A brief review of my career would read as follows: graphic designer graduated from Buenos Aires University, a 10-year professorship in Typography in the same institution, an illustrator in the making.
For almost 15 years now my work has focused on the design of editorial pieces, predominantly books and CD sleeves. Typography proper has always been central to my research projects.
All my obsessions eventually embodied as much the search for a perfect, spotless text as for a daring and provoking one. In my view, 'how-to-say-something' ranks highest amongst a graphic designer's responsibilities.
It was in this vein that I called in the written word to illustrate, to draw, to narrate. Why not reverse the saying and proclaim that "a word is worth a thousand images"? If so, one single word could trigger endless meanings, associations, ideas, and memories in every reader's mind. Language, we know, has a strong power and is a living expression of a culture.
In my illustrations, letters and drawings reunite in one synergy said and unsaid, the finiteness of the message and the freedom of the free reading.

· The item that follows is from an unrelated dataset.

According to DFT (PBE), the Ag_Pt defect in Co₃Ni₂Pt₂ (I4/mmm, #139) (25% Ag-doped) has a cell length a of 2.660 angstrom, a cell length c of 24.75 angstrom, an average bond length at the dopant site (12 nearest neighbors) of 2.685 angstrom and a relative variation of the volume per atom of 0.811 %.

And this is how and when, Lady René, my first born type font sees the light of day conceived out of a love of illustration and a reverence for the written word, recalling the whimsicality of the handmade drawing and reflecting its sensitive, warmth and spontaneity.
Enabled by the characteristics of Open Type and the hard, outstanding work of designer Ale Paul, Lady René succeeds in composing texts in a simple, organic way by means of its contextual and stylistic alternates, swash characters, ligatures and connecting words.
A bundle of decorative miscellanea completes the set of signs, enabling the user considerable freedom to create new typographic landscapes.
Lady René is then prepared, very much like a character in a short story, to come to life in the reader's mind. I expect you will enjoy her as much as I did creating her.